Biofuels: aid per hectare of energy crops reduced as the area exceeds 2 million hectares

The Management Committee for Direct Payments today backed unanimously a European Commission proposal to reduce the area on which each farmer may claim the special aid for energy crops in 2007, because the eligible area of 2 million hectares has been exceeded. The aid was introduced in the 2003 reform of the Common Agricultural Policy to provide an incentive for farmers to increase the production of biofuels and electric and thermal energy produced from biomass. Up to the maximum guaranteed area of 2 million hectares, farmers receive €45 per hectare as long as they have concluded a contract with a collector/first processor in order to ensure the crops will be used for processing into the relevant energy products. If this is exceeded, the area on which each farmer can claim aid is reduced by a coefficient to ensure that the €90 million budget is not overrun.
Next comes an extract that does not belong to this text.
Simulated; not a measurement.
{"formula": "Sb2O3", "space_group": "Pccn", "property": "band gap under pressure", "method": {"name": "r²SCAN, from cells of slightly less and more volume with the shape and atoms relaxed, at 0 K", "program": "dft", "known_error": "In our tests of r²SCAN on nine mostly stiff crystals without moments, the gap's dE/d ln V was on average 1.0 eV from the measured one and its dE/dP 7 meV per GPa, though a soft crystal's error per GPa can be many times that."}, "notes": ["The slopes leave out spin–orbit coupling, which can change them.", "The remaining notes are on the crystal's structure and ground state.", "The gap in r²SCAN is typically 20 to 30% too narrow, by our tests."], "caution": "Some of these results are doubtful; see the notes after them.", "structure": {"cell": {"a": 5.029, "b": 12.519, "c": 5.438}, "sites": [["Sb", "8e", 0.0465, 0.1274, 0.1786], ["O", "4c", 0.25, 0.25, 0.5247], ["O", "8e", 0.152, 0.0592, 0.8567]], "relaxed_in": "r²SCAN", "starting_structure": "a measured one from the Crystallography Open Database"}, "values": {"gap_slope_with_pressure_meV_per_GPa": null, "gap_slope_with_log_volume_eV": null, "least_direct_gap_slope_with_log_volume_eV": null, "hydrostatic_bulk_modulus_GPa": 21.7}, "measured": ["The measured bulk modulus is 27 ± 2 GPa, from a fitted equation of state (Sans et al., 2021).", "A bulk modulus that is fitted to volumes under pressure depends on how fast the fit lets it rise with pressure, and can be off by several per cent. At room temperature it also tends to lie below its value at 0 K.", "Measured: bulk modulus 40 GPa (orthorhombic beta (valentinite), powder, 300 K, synchrotron XRD in diamond anvil cell)."], "ground_state": {"method": "r²SCAN", "program": "dft", "energy_above_hull_meV_per_atom": 0, "band_gap_eV": 2.66, "band_gap_with_spin_orbit_eV": 2.65, "magnetic_order": "none"}, "notes_on_the_results": {"notes": ["With 2% less and more volume (steps of 0.02 in ln V), and the shape and atoms relaxed, the pressure changes by +0.47 and −0.39 GPa, which is a bulk modulus of 21.7 GPa. Each 1% of volume changes a by 0.63%, b by 0.23% and c by 0.14%.", "The r²SCAN gap changes by −121 meV when squeezed and by +15 meV when stretched. Those make no single slope. The squeezed side alone gives a dE/d ln V of 6.04 eV and the stretched side 0.74, and neither counts as a result.", "The least direct gap changes by −121 meV when squeezed and by +15 meV when stretched. Those make no single slope. The squeezed side alone gives a dE/d ln V of 6.04 eV and the stretched side 0.74, and neither counts as a result.", "The remaining notes are on the crystal's structure and ground state.", "The crystal's relaxation moved far from the starting structure."]}, "run_times": {"this_property": ["r²SCAN relaxation in a fixed cell, 6 runs (20 atoms, 120 k-points): from 9 s (1 step) to 23 s (5 steps) on 16 vCPUs (AMD EPYC), summing to 1.7 min.", "r²SCAN single point with band energies, 3 runs (20 atoms, 36 k-points, bands at 33 k-points): 7 to 8 s each on 16 vCPUs (AMD EPYC), summing to 22 s.", "Together these used 34 vCPU-minutes."]}}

The area in 2007 reached approximately 2.84 million hectares and so a reduction coefficient of 0.70337 has been set. In other words, farmers will receive the €45/ha aid for just over 70 % of the land on which they claimed the aid.

"This payment has been very useful in stimulating the European biofuels sector," said Mariann Fischer Boel, Commissioner for Agriculture and Rural Development. "But when we come to the Health Check of the Common Agricultural Policy next month, we will have to ask whether it is still necessary. We now have a binding target for biofuels and a blossoming marketplace."

Figures presented by the Member States show that applications this year have risen to approximately 2.84 million hectares. This year is the first time that 10 of the 'new' Member States which use the Single Area Payment Scheme have been eligible for this aid. The maximum area was therefore increased from 1.5 to 2.0 million hectares.

The simplification of the scheme, introduced recently by the Commission, has apparently contributed to its popularity among both farmers and the processing industry. New elements, like the possibility for Member States to replace a security by the "Optional system of approval" of processors and first collectors, have significantly reduced the administrative burden.

The implementation of the scheme started in 2004, when the area covered totalled 0.31 million hectares. The area increased over the next two years (2005 – 0.57 million ha and 2006 – 1.23 million ha). This year the total area reached approximately 2.84 million ha.

The expansion of the areas under the scheme in 2007 reflects its successful implementation among Member States. The farmer's interest in production of energy crops has significantly increased in only four years and for the first time in 2007 the total budget of €90 million will be fully used.